Arn the Knight Templar, Joakim Natterqvist, Knights Templar, Medieval Europe, Monks and Nuns, Religious Issues, Scandinavia
In my last post, I talked about the Holy Land portions of Arn the Templar Knight. In this post, I’m going to focus on the Sweden portions of the film. In order to understand what’s going in Sweden in this film, we need to look a little bit at 12th century Swedish history. Swedish history in this period is particularly complex and turbulent, so I may have gotten some of the small details wrong—the books on Scandinavian history in my personal library weren’t a lot of help on this topic.
12th Century Sweden: Folkungs vs Sverkers
Much of the Swedish action in the film is based around the districts of Västergotland, particularly the Cistercian monastery of Varnhem, and Ostragotland in central Sweden. The two most powerful families were the Eriks and the Sverkers, whose members struggled for control of the throne throughout the later 12th century; the Eriks enjoyed the support of the Folkungs of Ostragotland. In 1160, King Erik the Saint (Erik IX) was murdered, reportedly by Emund Ulvbane, a supporter of the Sverker dynasty. Power passed to Karl Sverkersson (Charles VII).
While Karl held the throne, Erik’s son, Knut Eriksson went into exile and his wife, whose name is unknown, was placed in a convent to protect her. In 1167, Karl Sverkersson was assassinated by Knut’s supporters, and Knut became king (Knut I) (and was reunited with his wife), although he struggled with Karl’s sons for 6 years before he was entirely in control of Sweden. His most important supporter was his jarl, Birger Brosa (“Smiling Birger”). He remained king until 1196, when he fell ill and died. But his sons were only minors, and so he was succeeded by Sverker II, son of Karl Sverkersson.
After his father’s death, Sverker was taken to Denmark to be raised among his Danish mother’s clan. When Knut died, Birger Brosa and other Swedish leaders brokered Sverker’s peaceful succession. In 1203, Sverker exiled Karl’s sons from Sweden. They returned in 1205 with Norwegian backing, but Sverker killed three of them and drove the fourth, Erik, out of the country. Erik returned again in 1208, and confronted Sverker at the battle of Lena. Sverker’s troops were commanded by his father-in-law, Ebbe Suneson, but Erik defeated them, drove Sverker out of Sweden, and became king (Erik X). In 1210, Sverker attempted an invasion but was killed at the battle of Gestilren.

→ Task brief
Check these three statements against the post about 12th century Sweden above. For each one, answer yes if it agrees with the post or no if it does not, and quote the words that decide it.
1. The Eriks had the support of the Folkungs of Ostragotland.
2. The writer's own books on Scandinavian history were very helpful on this topic.
3. Ebbe Suneson commanded Sverker's troops at the battle of Lena.

→ Record excerpts
Values estimated by a neural network for known or invented materials (not calculations)

amorphous Zr56Te44 oxynitride with 35% N
functional: ML-r2SCAN+rVV10
remark: a learned potential made the glass
volumetric mass density: 5.52 g cm⁻³

amorphous La77Si23
functional: ML-r2SCAN
remark: a learned potential made the glass
volumetric mass density: 5.92 g cm⁻³

non-crystalline Sn–As–Te–Se (55 at.% Sn, 10 at.% As, 9 at.% Te and 26 at.% Se)
functional: ML-r2SCAN+rVV10
remark: a learned potential made the glass
volumetric mass density: 5.73 g cm⁻³

amorphous Si48Ba35Nb12Ga5 oxide
functional: ML-r2SCAN+rVV10
remark: a learned potential made the glass
volumetric mass density: 4.02 g cm⁻³

non-crystalline ZrCaTiOx (Zr:Ca:Ti = 41:31:28)
functional: ML-r2SCAN+rVV10
remark: a learned potential made the glass
volumetric mass density: 4.30 g cm⁻³

amorphous Hf91Y9 oxide
functional: ML-r2SCAN+rVV10
remark: a learned potential made the glass
volumetric mass density: 9.17 g cm⁻³

amorphous La49Al34Hf17 oxynitride with 40% N
functional: ML-r2SCAN+rVV10
remark: a learned potential made the glass
volumetric mass density: 6.04 g cm⁻³

amorphous Hf73Y11Ga10Si6 oxide
functional: ML-r2SCAN+rVV10
remark: a learned potential made the glass
volumetric mass density: 8.27 g cm⁻³

non-crystalline Hf–Se (13 at.% Hf and 87 at.% Se)
functional: ML-r2SCAN+rVV10
remark: a learned potential made the glass
volumetric mass density: 4.99 g cm⁻³

amorphous Nb50Ta33Zr17 oxide
functional: ML-r2SCAN+rVV10
remark: a learned potential made the glass
volumetric mass density: 5.51 g cm⁻³

amorphous Zr58Ge21In13Ag8 oxide
functional: ML-r2SCAN+rVV10
remark: a learned potential made the glass
volumetric mass density: 5.55 g cm⁻³

non-crystalline TaScOx (Ta:Sc = 67:33)
functional: ML-r2SCAN+rVV10
remark: a learned potential made the glass
volumetric mass density: 6.86 g cm⁻³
# Machine-learning estimates for known or invented materials

Calculations on the (312) face of tetragonal AlSe (aluminium monoselenide) [No. 140] with ML-RPBE yield an ionization potential (IP) of 5.2 eV.

Calculations on rhombohedral Mn4CuNi3O12 [No. 148] (T = 300 K) with ML-r²SCAN+U yield a monoisotopic lattice thermal conductivity of 14 W/m-K.

With ML-DFT (r2SCAN), we obtain for a-Al0.7Ta0.24Ca0.06O1.71 (remark: a learned potential made the glass) an εs of 11.

Calculations on a (0001)-oriented trigonal Pr3Al4Si6 surface [No. 164] with ML-DFT (r2SCAN) yield a surface energy γ of 0.9 J m-2.

With ML-HSE06 with spin–orbit coupling, we obtain for the InAlAs (In content 6.25%)/In0.5Al0.25Ga0.25As0.25P0.75 interface, (001) orientation, at the in-plane lattice constant of AlP0.625Sb0.375 (remark: this method failed a lab check) a conduction band discontinuity ΔEc (positive if higher in In0.5Al0.25Ga0.25As0.25P0.75) of 0.0 eV.

Calculations on Ta alloyed with Zr (T = 500 K) with ML-DFT (r2SCAN) yield a ΔG_seg at grain boundaries of -0.5 eV.

With ML-DFT (r2SCAN), we obtain for orthorhombic Mg3Ta2O8 [No. 64] an average linear thermal expansivity at T = 300 K of 7 ppm/K.

Calculations on the La0.5Bi0.5AlO3/PbTi0.5Ge0.5O3 interface, (001) orientation, at the in-plane lattice constant of SrTiO3 with an ML model of a dielectric-dependent hybrid with spin–orbit coupling (remark: this method failed a lab check) yield a valence band discontinuity ΔEv (positive if higher in La0.5Bi0.5AlO3) of -0.8 eV.

With ML-hybrid DFT (HSE06), we obtain for hexagonal CdFe4V2O12 [No. 194] an estimated energy gap of 3.1 eV.

Calculations on orthorhombic MgZr4Sc4Al16Zn2 [No. 38] with ML-DFT (r2SCAN) yield a bulk modulus K of 98 GPa.

With ML-DFT (r2SCAN), we obtain for CrB on Si(001) a specific interface energy γi of 1.9 J m-2.

With ML-RPBE, we obtain for a (112)-oriented tetragonal Y3ZnGa7Pt3 surface [No. 139] a DFT-RPBE adsorption energy E_ads of O of -1.2 eV.

With ML-hybrid DFT (HSE06), we obtain for orthorhombic TlFeBr3·2H2O [No. 54] an optical permittivity ε_opt of 3.5.

With ML-DFT (r2SCAN), we obtain for amorphous Si58Sr33Al9 oxynitride with 33% N (remark: a learned potential made the glass) a ΔE_form of -2.4 eV per atom.

With ML-DFT (r2SCAN), we obtain for triclinic Zr6NS8O33F9 [No. 1] an E_f of -2.3 eV per atom.

Calculations on monoclinic MgGa3Cu5NiMo3 [No. 5] with ML-DFT (r2SCAN) yield an E_f of -0.1 eV per atom.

Surrogate-model predictions for possibly hypothetical materials:

Q: What does ML-DFT-r2SCAN give for As and Si on each other's sites in Si2BAs (I-42d) (charge: 0)?
A: The swap energy ΔE_swap for two nearby atoms is 1.0 eV.

Task: estimate the ML-DFT-r2SCAN result for the gallium–germanium anti-site defect pair in Ca3Ga2Ge2 (Immm) (charge: 0).
Answer: swap energy ΔE_swap for two nearby atoms 0.5 eV

Q: What does ML-DFT-r2SCAN give for the zinc–hafnium anti-site defect pair in CHf3Zn3 (Fd-3m) (charge: 0)?
A: The swap energy ΔE_swap for two nearby atoms is 3.3 eV.

Task: estimate the ML-DFT-r2SCAN result for the sulfur–vanadium anti-site defect pair in SV (P-6m2) (charge: 0).
Answer: swap energy ΔE_swap for two nearby atoms 7.3 eV

Task: estimate the ML-r2SCAN+rVV10 result for Sn and Mn on each other's sites in MnSn3S6 (P21/m) (charge: 0).
Answer: swap energy ΔE_swap for two nearby atoms 0.5 eV

Task: estimate the ML-DFT-r2SCAN result for the sodium–tellurium anti-site defect pair in MgNaScSe2Te (R3m) (charge: 0).
Answer: swap energy ΔE_swap for two nearby atoms 3.6 eV

Q: What does ML-DFT-r2SCAN give for the phosphorus–lithium anti-site defect pair in BeLiO4P (R3) (charge: 0)?
A: The swap energy ΔE_swap for two nearby atoms is 6.4 eV.

Q: What does ML-DFT-r2SCAN give for V and Cu on each other's sites in Cu7V (Fm-3m) (charge: 0)?
A: The swap energy ΔE_swap for two nearby atoms is 0.5 eV.

Task: estimate the ML-DFT-r2SCAN result for the cobalt–silicon anti-site defect pair in Co5Si (P-3m1) (charge: 0).
Answer: swap energy ΔE_swap for two nearby atoms 0.0 eV

Q: What does ML-DFT-r2SCAN give for Mo and Hf on each other's sites in HfMo15 (Cmmm) (charge: 0)?
A: The swap energy ΔE_swap for two nearby atoms is 0.0 eV.

Q: What does ML-r2SCAN+rVV10 give for the copper–germanium anti-site defect pair in Cu2GeSe3 (Imm2) (charge: 0)?
A: The swap energy ΔE_swap for two nearby atoms is 1.2 eV.

Q: What does ML-r2SCAN+rVV10 give for the cadmium–zinc anti-site defect pair in Cd3Te4Zn (P-43m) (charge: 0)?
A: The swap energy ΔE_swap for two nearby atoms is -0.1 eV.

A fitted model's guesses for known or invented materials (not first-principles results)

When FeCrMoO6 (P21/c) is calculated with ML-r2SCAN+U, the mean electron mass is 7.7 electron masses.
When the (001) surface plane of calcium gold silicide (CaAu₂Si₂) (I4/mmm) is calculated with ML-DFT (r2SCAN), the work function is 4.38 eV.
We ran ML-DFT (r2SCAN) on NiAl/Si(110), with Sc segregation and found that its interface energy is 0.58 J/m².
When aluminum magnesium barium silicon oxynitride glass (Al₀.₃₉Mg₀.₂₉Ba₀.₁₇Si₀.₁₅O₁.₀₄₆N₀.₁₉₉) is calculated with ML-r2SCAN with HSE06's shift (remark: a learned potential made the glass; this method failed a lab check), the estimated Tauc gap is 4.52 eV.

La2IrGa in Cmmm by ML-r²SCAN => cohesive energy 5.2 eV/atom
V3Mo2O12 in Pbcn, orthorhombic by ML-r²SCAN => cohesive energy 5.9 eV/atom
V8Rh in R-3, rhombohedral by ML-r²SCAN => cohesive energy 4.9 eV/atom
Be2AlV2SnC2 in P63mc, hexagonal by ML-r²SCAN => cohesive energy 5.1 eV/atom
GaCuSn2Ir in F-43m, cubic by ML-r²SCAN => cohesive energy 4.2 eV/atom
YGaO3 in R-3c, rhombohedral by ML-r²SCAN => cohesive energy 6.0 eV/atom
Li2LaTcN4 in P-1, triclinic by ML-r²SCAN => cohesive energy 4.9 eV/atom
Ti3V2Si3 in P63/mcm, hexagonal by ML-r²SCAN => cohesive energy 5.4 eV/atom
Mg5Pt4In in P4/mmm, tetragonal by ML-r²SCAN => cohesive energy 4.1 eV/atom
Ba2HfO2S2 in I4/mmm by ML-r²SCAN => cohesive energy 6.1 eV/atom
Ti4Bi2P in I4/mcm, tetragonal by ML-r²SCAN => cohesive energy 4.4 eV/atom
LaScPt2Al in I-4m2, tetragonal by ML-r²SCAN => cohesive energy 5.8 eV/atom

→ Exercise output
1. Yes: "the Eriks enjoyed the support of the Folkungs of Ostragotland"
2. No: "the books on Scandinavian history in my personal library weren’t a lot of help on this topic"
3. Yes: "confronted Sverker at the battle of Lena. Sverker’s troops were commanded by his father-in-law, Ebbe Suneson"